When examining a large set of data that purports to contain names, addresses and methods of contact, I might establish that some columns of data are very sparsely populated. That might suggest a data quality problem. The complete absence of data is perhaps more telling. A column that contains no data for any of the records suggests that the column either has no method or means for data capture, is redundant, or is empty as a consequence of some upstream malfunction.
The null question
When importing data from say an ERP or CRM system using file-based methods, the surfacing of row identifiers with no associative data for the defined schema, almost certainly, speaks to a data extraction or creation problem.
So, when we consider completeness we consider it in the context of the whole. We might say that it is ok for 50% of our records to have no telephone number. When we set up our data quality rules, we should set a threshold that states that if more than 50% of the records have no telephone number then we potentially have a data problem.
Of course, where we expect 100% completeness, our business rules expect completeness and we would want to highlight records that are missing critical data that we believe should always be there.

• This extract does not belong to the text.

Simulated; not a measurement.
{"material": "amorphous SiO₂/largely crystalline HfO₂ with an oxide layer of 75% Sn and 25% Ce", "family": "dipole layers between amorphous silica and largely crystalline hafnia", "design": {"dopant": "Sn", "codopant": "Ce", "share": 25}, "added_cations_1e14_per_cm2": {"Ce": 1.81, "Sn": 5.44}, "method": "Learned potentials made this structure. NEP89 quenched the two films, and PET-MAD relaxed them, and then, with every mass set to 25 u, melted the middle of the stack at 5000 K, held it at 3200 K for 4.5 ps, cooled it to 1400 K in 9 ps and then to 100 K, and relaxed it. r²SCAN at 500 eV (PAW, Γ point, dipole correction) then relaxed it for up to 12 steps, towards 0.12 eV/Å. Atoms tagged 0 stayed where the potentials put them, and those tagged 2 moved as one body. The undoped stacks' and crystalline oxides' values were calculated beforehand in the DFT code, with the same PAW files. A threshold shift is the vacuum step of a blank, which is the same stack with a layer of HfO₂, less this stack's.", "check_against_measurements": "This method missed its check: for six elements, differences between mean shifts were 0.32 V off, where 0.25 was allowed and predicting no change gives 0.44. That supports a large change's direction, and not its size. The other quantities are unchecked. No measured shift was compared for Ce. No measured shift was compared for Sn.", "limits": "There is no silicon channel, gate metal or fixed charge, and the layer was put at the interface by hand. The potentials have no explicit long-range electrostatics. PET-MAD's energies favour large dipoles more than r²SCAN's do, so it probably exaggerates differences between layers. The slab's free faces can set its gap. The melt's height is fixed by an assumed volume for each oxide, which the added thickness mostly repeats.", "note": "This is one small glass. Its step scatters from glass to glass by 0.6 to 1.2 V, depending on the layer, so only the mean of many is a prediction. A state's shares are as the DFT code divides it among the atoms, and another division would give other shares.", "zero_of_the_shifts": "The blank only adds HfO₂ to HfO₂, which should shift nothing, yet its vacuum step lies 0.26 ± 0.05 V from that of the stack with no layer, for an unknown cause. So the zero of these shifts is unsure by about that much, and those from the blank were mostly more negative than the measured ones. This layer's mean shift is negative from the blank and positive from the stack with no layer, so the calculation doesn't show which way it moves a threshold.", "threshold_shift_of_all_cells_V": {"mean": -0.17, "standard_error": 0.061, "cells": 120, "mean_from_the_stack_with_no_layer": 0.108}, "r2SCAN": {"vacuum_step_hafnia_less_silica_eV": -1.619, "slab_gap_eV": 1.759, "highest_filled_state_shares": {"O": 0.94, "Si": 0.0, "Hf": 0.03, "Sn": 0.02, "Ce": 0.01}, "lowest_empty_state_shares": {"O": 0.04, "Si": 0.0, "Hf": 0.0, "Sn": 0.0, "Ce": 0.96}, "threshold_shift_V": 0.095, "largest_force_left_eV_per_angstrom": 0.055, "dopants": {"Ce": {"effective_coordination_number": 4.44, "oxygen_bond_angstrom": 2.195, "share_of_its_oxygens_on_Si": 0.25, "share_of_its_oxygens_on_Hf": 0.5}, "Sn": {"effective_coordination_number": 4.84, "oxygen_bond_angstrom": 2.016, "share_of_its_oxygens_on_Si": 0.32, "share_of_its_oxygens_on_Hf": 0.52}}, "Si_O_Si_bridges": 42, "oxygens_on_one_Si": 12, "O_O_bonds": 0}, "structure_from_the_learned_potentials": {"cell_angstrom": [10.5, 10.5, 29.0], "elements": "O Si Si O O O Si O O O O Si O Si Si O Si Si O O O Si Si O O O O O O O O O Si O O O Si Si O O O Si O O O O Si O Si O Si O O O O Si O O Si Si O O Si Si O O Si O Si O O O Hf O O Hf O O Hf O O O Hf Hf Hf O O Hf O O Hf O O Hf O O O Hf O O O O O O Hf Hf O O O O O O O O O O O Hf Hf O O O O O O Hf Hf O O Hf O O Hf Hf Hf O O O O Hf O Hf Hf Hf O Sn Ce Sn Sn O Sn O O O O O O O O O O O Ce O Sn O Sn O", "tags": "110111100111101011111011101101111001010000000011000001100111110010010000122122112221122122111222111111122111211212221221112122122211222221111221111111111111111111111111", "positions_angstrom": [[1.606, 2.517, 9.398], [1.956, 8.224, 9.204], [0.545, 3.571, 8.7], [2.624, 0.624, 11.154], [10.346, 4.408, 9.928], [8.515, 2.653, 11.44], [7.566, 4.791, 13.154], [4.433, 6.752, 5.113], [5.133, 9.379, 5.609], [7.412, 1.408, 8.692], [4.858, 5.499, 9.337], [9.633, 5.647, 10.75], [10.345, 1.449, 12.951], [8.955, 9.348, 6.75], [3.271, 9.611, 11.247], [5.259, 4.156, 5.169], [8.91, 0.625, 16.376], [0.546, 1.388, 14.444], [8.83, 9.722, 15.578], [3.321, 3.02, 11.48], [8.457, 5.341, 11.871], [8.358, 6.497, 8.004], [0.814, 7.988, 11.759], [8.562, 4.217, 14.282], [4.781, 9.775, 11.793], [4.256, 7.725, 7.551], [8.914, 6.516, 9.541], [0.335, 6.422, 11.558], [6.817, 6.023, 7.927], [6.469, 3.7, 12.475], [7.941, 0.378, 12.626], [2.375, 8.508, 12.106], [5.744, 1.276, 9.03], [9.848, 2.943, 7.726], [9.446, 10.3, 7.964], [3.239, 9.086, 9.709], [4.066, 5.213, 5.547], [2.913, 2.018, 10.274], [5.896, 3.523, 7.58], [5.955, 1.586, 5.654], [10.474, 4.151, 5.437], [6.244, 3.152, 6.034], [1.408, 8.662, 7.787], [2.59, 8.597, 5.546], [10.284, 9.016, 5.824], [8.441, 7.936, 7.324], [6.984, 2.99, 11.086], [10.375, 8.624, 12.884], [6.064, 0.06, 6.268], [7.864, 3.404, 5.847], [1.165, 8.214, 6.254], [2.559, 4.74, 5.1], [1.379, 4.453, 7.603], [6.082, 1.652, 10.704], [9.509, 0.596, 10.449], [1.242, 4.994, 6.051], [0.971, 6.608, 6.083], [2.494, 6.674, 9.129], [9.134, 1.228, 11.919], [8.483, 0.242, 9.231], [7.408, 9.636, 9.85], [6.938, 4.033, 9.844], [9.262, 3.897, 6.511], [3.867, 6.323, 8.34], [4.164, 1.775, 9.204], [5.434, 0.229, 7.767], [4.122, 8.143, 5.952], [0.711, 8.488, 10.207], [6.134, 4.733, 8.641], [9.126, 5.378, 7.153], [7.634, 10.082, 6.111], [3.843, 5.244, 7.146], [3.682, 2.316, 18.387], [5.564, 7.662, 22.084], [5.563, 10.385, 21.89], [0.382, 2.185, 18.629], [9.064, 7.661, 22.082], [7.316, 5.175, 23.845], [0.168, 7.416, 18.272], [7.223, 8.976, 20.017], [9.066, 10.385, 21.891], [0.313, 2.735, 23.895], [9.064, 3.882, 23.472], [9.134, 4.782, 19.788], [7.36, 2.458, 18.244], [3.813, 5.176, 23.845], [9.062, 2.411, 22.082], [5.457, 5.035, 16.018], [3.813, 7.984, 23.897], [7.314, 2.734, 23.9], [8.995, 10.021, 19.699], [3.562, 3.738, 19.884], [2.011, 6.254, 18.212], [9.065, 9.132, 23.474], [0.314, 7.984, 23.897], [0.315, 10.426, 23.848], [1.722, 2.53, 14.532], [3.897, 7.324, 18.137], [4.258, 0.999, 14.944], [3.918, 6.278, 16.314], [3.802, 6.26, 20.209], [7.444, 1.194, 16.675], [0.542, 8.971, 19.536], [0.313, 5.176, 23.845], [2.065, 3.882, 23.472], [7.248, 7.37, 18.524], [3.724, 8.92, 19.728], [3.268, 8.854, 17.008], [7.314, 10.424, 23.847], [3.862, 0.992, 20.249], [0.229, 4.946, 16.06], [9.066, 5.135, 21.888], [2.059, 0.937, 18.299], [2.065, 10.384, 21.89], [5.565, 5.136, 21.889], [5.565, 2.411, 22.085], [7.428, 0.967, 19.82], [5.565, 3.882, 23.472], [7.314, 6.547, 22.371], [4.951, 0.603, 17.904], [0.659, 7.896, 16.469], [0.26, 6.283, 20.195], [2.065, 2.41, 22.082], [0.241, 0.969, 20.26], [3.814, 2.735, 23.898], [3.814, 1.295, 22.373], [5.505, 4.684, 19.873], [7.315, 7.984, 23.899], [2.063, 5.136, 21.889], [2.064, 9.132, 23.473], [9.564, 0.592, 17.943], [5.66, 8.548, 18.103], [0.313, 6.546, 22.371], [5.565, 9.132, 23.474], [0.313, 1.296, 22.372], [2.064, 7.662, 22.081], [3.814, 10.426, 23.848], [7.034, 6.672, 16.411], [7.155, 4.066, 16.769], [2.157, 10.154, 19.824], [7.176, 7.986, 12.644], [7.313, 1.296, 22.374], [3.814, 6.547, 22.371], [5.479, 10.05, 19.647], [4.16, 3.627, 16.888], [6.744, 9.607, 11.725], [3.82, 2.434, 13.517], [4.641, 10.005, 16.219], [10.421, 8.726, 14.861], [5.826, 9.075, 14.99], [8.741, 5.257, 16.01], [5.557, 2.915, 18.865], [9.22, 3.274, 18.269], [1.081, 10.385, 14.733], [5.533, 5.884, 18.27], [7.422, 3.805, 20.005], [8.907, 8.517, 18.274], [4.154, 4.242, 14.498], [7.365, 6.282, 20.216], [9.07, 5.984, 18.066], [9.925, 1.683, 15.635], [0.436, 3.714, 20.048], [2.216, 4.62, 16.068], [1.848, 3.398, 17.893], [7.158, 7.711, 14.604], [6.54, 5.743, 14.079], [2.026, 5.034, 19.852], [9.068, 7.081, 14.861]]}, "structure_after_r2SCAN": {"cell_angstrom": [10.5, 10.5, 29.0], "elements": "O Si Si O O O Si O O O O Si O Si Si O Si Si O O O Si Si O O O O O O O O O Si O O O Si Si O O O Si O O O O Si O Si O Si O O O O Si O O Si Si O O Si Si O O Si O Si O O O Hf O O Hf O O Hf O O O Hf Hf Hf O O Hf O O Hf O O Hf O O O Hf O O O O O O Hf Hf O O O O O O O O O O O Hf Hf O O O O O O Hf Hf O O Hf O O Hf Hf Hf O O O O Hf O Hf Hf Hf O Sn Ce Sn Sn O Sn O O O O O O O O O O O Ce O Sn O Sn O", "tags": "110111100111101011111011101101111001010000000011000001100111110010010000122122112221122122111222111111122111211212221221112122122211222221111221111111111111111111111111", "positions_angstrom": [[1.575, 2.464, 9.334], [2.002, 8.263, 9.181], [0.545, 3.571, 8.7], [2.741, 0.73, 11.147], [10.419, 4.438, 9.928], [8.57, 2.68, 11.319], [7.626, 4.787, 12.973], [4.433, 6.752, 5.113], [5.133, 9.379, 5.609], [7.42, 1.465, 8.651], [4.859, 5.497, 9.336], [9.707, 5.7, 10.689], [10.448, 1.525, 12.775], [8.955, 9.348, 6.75], [3.303, 9.677, 11.219], [5.259, 4.156, 5.169], [9.023, 0.754, 15.99], [0.762, 1.485, 14.198], [8.991, 9.846, 15.213], [3.345, 3.189, 11.241], [8.502, 5.365, 11.736], [8.358, 6.497, 8.004], [0.825, 8.071, 11.663], [8.629, 4.194, 14.072], [4.812, 9.768, 11.765], [4.256, 7.725, 7.551], [8.989, 6.564, 9.498], [0.381, 6.491, 11.532], [6.817, 6.023, 7.927], [6.51, 3.676, 12.376], [7.965, 0.482, 12.568], [2.377, 8.579, 12.058], [5.755, 1.305, 8.975], [9.848, 2.943, 7.726], [9.446, 10.3, 7.964], [3.249, 9.169, 9.679], [4.066, 5.213, 5.547], [2.934, 2.07, 10.156], [5.896, 3.523, 7.58], [5.955, 1.586, 5.654], [10.474, 4.151, 5.437], [6.244, 3.152, 6.034], [1.408, 8.662, 7.787], [2.59, 8.597, 5.546], [10.284, 9.016, 5.824], [8.441, 7.936, 7.324], [7.032, 2.97, 10.993], [10.349, 8.797, 12.69], [6.064, 0.06, 6.268], [7.864, 3.404, 5.847], [1.165, 8.214, 6.254], [2.559, 4.74, 5.1], [1.379, 4.453, 7.603], [6.068, 1.668, 10.663], [9.522, 0.595, 10.381], [1.242, 4.994, 6.051], [0.971, 6.608, 6.083], [2.523, 6.708, 9.159], [9.186, 1.265, 11.828], [8.47, 0.276, 9.182], [7.368, 9.708, 9.788], [6.983, 4.047, 9.801], [9.262, 3.897, 6.511], [3.867, 6.323, 8.34], [4.183, 1.819, 9.112], [5.434, 0.229, 7.767], [4.122, 8.143, 5.952], [0.727, 8.551, 10.131], [6.134, 4.733, 8.641], [9.126, 5.378, 7.153], [7.634, 10.082, 6.111], [3.843, 5.244, 7.146], [3.765, 2.413, 17.914], [5.637, 7.74, 21.618], [5.635, 10.463, 21.424], [0.462, 2.278, 18.123], [9.136, 7.739, 21.616], [7.388, 5.253, 23.379], [0.25, 7.486, 17.908], [7.293, 9.044, 19.592], [9.139, 10.463, 21.425], [0.386, 2.812, 23.429], [9.136, 3.96, 23.006], [9.196, 4.822, 19.354], [7.399, 2.535, 17.814], [3.885, 5.254, 23.379], [9.134, 2.489, 21.616], [5.538, 5.186, 15.645], [3.885, 8.062, 23.431], [7.386, 2.812, 23.435], [9.07, 10.093, 19.278], [3.638, 3.817, 19.434], [2.105, 6.351, 17.797], [9.138, 9.209, 23.008], [0.387, 8.062, 23.431], [0.387, 10.504, 23.382], [1.92, 2.634, 14.23], [3.958, 7.451, 17.669], [4.447, 1.07, 14.548], [3.963, 6.396, 15.871], [3.883, 6.334, 19.766], [7.561, 1.359, 16.17], [0.623, 9.056, 19.125], [0.385, 5.254, 23.379], [2.137, 3.959, 23.006], [7.321, 7.476, 18.111], [3.776, 9.02, 19.226], [3.43, 8.968, 16.481], [7.386, 10.502, 23.382], [3.936, 1.074, 19.777], [0.319, 4.996, 15.719], [9.138, 5.213, 21.422], [2.137, 1.02, 17.817], [2.137, 10.462, 21.424], [5.637, 5.214, 21.423], [5.637, 2.489, 21.619], [7.466, 1.032, 19.388], [5.637, 3.96, 23.006], [7.386, 6.625, 21.906], [5.106, 0.728, 17.454], [0.901, 7.96, 16.14], [0.336, 6.348, 19.749], [2.137, 2.488, 21.617], [0.331, 1.073, 19.787], [3.886, 2.813, 23.432], [3.886, 1.373, 21.907], [5.576, 4.79, 19.417], [7.387, 8.061, 23.433], [2.135, 5.213, 21.423], [2.137, 9.209, 23.007], [9.582, 0.669, 17.567], [5.757, 8.683, 17.642], [0.385, 6.624, 21.905], [5.637, 9.21, 23.008], [0.385, 1.374, 21.906], [2.136, 7.74, 21.615], [3.886, 10.503, 23.383], [7.121, 6.812, 16.058], [7.208, 4.206, 16.452], [2.226, 10.268, 19.363], [7.381, 8.007, 12.338], [7.385, 1.374, 21.908], [3.886, 6.625, 21.905], [5.562, 10.152, 19.204], [4.266, 3.731, 16.443], [6.768, 9.695, 11.679], [4.036, 2.566, 13.176], [4.864, 10.085, 15.79], [10.61, 8.851, 14.631], [6.096, 9.241, 14.532], [8.85, 5.313, 15.716], [5.616, 3.017, 18.44], [9.274, 3.351, 17.826], [1.295, 10.485, 14.468], [5.57, 6.015, 17.826], [7.488, 3.858, 19.575], [9.0, 8.587, 17.858], [4.244, 4.418, 14.105], [7.415, 6.334, 19.766], [9.146, 6.067, 17.677], [10.176, 1.792, 15.425], [0.525, 3.788, 19.567], [2.322, 4.736, 15.604], [1.95, 3.5, 17.446], [7.381, 7.786, 14.285], [6.643, 5.818, 13.808], [2.113, 5.095, 19.389], [9.251, 7.135, 14.625]]}, "run_times": ["melt and quench of 2 cells with the learned potential PET-MAD, 64 runs (168 atoms): 2,030 to 7,468 s each on 4 vCPUs (AMD EPYC, Intel Xeon).", "r²SCAN relaxation, 128 runs (168 atoms): 374 to 7,427 s each on 16 vCPUs (AMD EPYC, Intel Xeon).", "HSE06 single point, 3 runs (168 atoms): 549 to 1,929 s each on 16 vCPUs (AMD EPYC, Intel Xeon)."]}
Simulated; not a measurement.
{"formula": "Sr2MgMoO6", "space_group": "P2_1/c", "property": "electric field gradients and quadrupole couplings", "method": {"name": "r²SCAN", "program": "dft", "known_error": "In our tests on 74 crystals, 83 quadrupole couplings of various elements lay typically 10% from the measured ones, and within 25% four times in five, though small ones can be far off."}, "notes": ["The gradients are for atoms at rest. Vzz is the tensor's principal value of largest size. A coupling is the size of eQVzz/h, for the isotope's tabulated quadrupole moment Q (Stone, IAEA, INDC(NDS)-0833, 2021). A site's number counts its element's sites in the structure's order.", "The remaining notes are on the crystal's structure and ground state.", "The gap in r²SCAN is typically 20 to 30% too narrow, by our tests."], "values": {"sites": {"Sr": {"Vzz_1e21_V_per_m2": -2.49, "asymmetry": 0.13, "isotope": "87Sr", "quadrupole_coupling_size_MHz": 18.4, "highest_NQR_line_MHz": 3.06}, "Mg": {"Vzz_1e21_V_per_m2": 0.093, "asymmetry": 0.59, "Vzz_axis": "at 44° to its shortest bond (to O)", "isotope": "25Mg", "quadrupole_coupling_size_MHz": 0.447, "highest_NQR_line_MHz": 0.127}, "Mo": {"Vzz_1e21_V_per_m2": 0.63, "asymmetry": 0.37, "isotope": "95Mo", "quadrupole_coupling_size_MHz": 0.333, "highest_NQR_line_MHz": 0.097}, "O1": {"Vzz_1e21_V_per_m2": -0.68, "asymmetry": 0.66, "isotope": "17O", "quadrupole_coupling_size_MHz": 0.424, "highest_NQR_line_MHz": 0.118}, "O2": {"Vzz_1e21_V_per_m2": 0.57, "asymmetry": 0.68, "isotope": "17O", "quadrupole_coupling_size_MHz": 0.354, "highest_NQR_line_MHz": 0.099}, "O3": {"Vzz_1e21_V_per_m2": 0.6, "asymmetry": 0.68, "isotope": "17O", "quadrupole_coupling_size_MHz": 0.371, "highest_NQR_line_MHz": 0.104}}}, "structure": {"cell": {"a": 5.603, "b": 5.577, "c": 9.662, "beta": 125.38}, "sites": [["Sr", "4e", 0.2519, 0.0085, 0.7498], ["Mg", "2a", 0, 0, 0], ["Mo", "2d", 0.5, 0, 0.5], ["O", "4e", 0.2129, 0.003, 0.2593], ["O", "4e", 0.2712, 0.7288, 0.0239], ["O", "4e", 0.2966, 0.2457, 0.0241]], "relaxed_in": "r²SCAN", "starting_structure": "a calculated one from the Alexandria database"}, "ground_state": {"method": "r²SCAN", "program": "dft", "energy_above_hull_meV_per_atom": 0, "magnetic_order": "none"}, "run_times": {"this_property": ["r²SCAN single point with electric field gradients (20 atoms, 150 k-points): 8 s on 16 vCPUs (AMD EPYC)."]}}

In the absence of proper data, we should also consider what the alternatives might look like. It is a well-known issue, that the default export for SQL is to place the string NULL in the column placeholders where null attributes are identified for data rows, but is this actually correct?
There are arguments in favour of being more explicit, but there are also schools of thought that suggest that this ‘helpful’ indicator does nothing more than interfere with the proper handling of the data elsewhere and, in particular, in other tools and require preprocessing before you can work with the data in some other tool or system.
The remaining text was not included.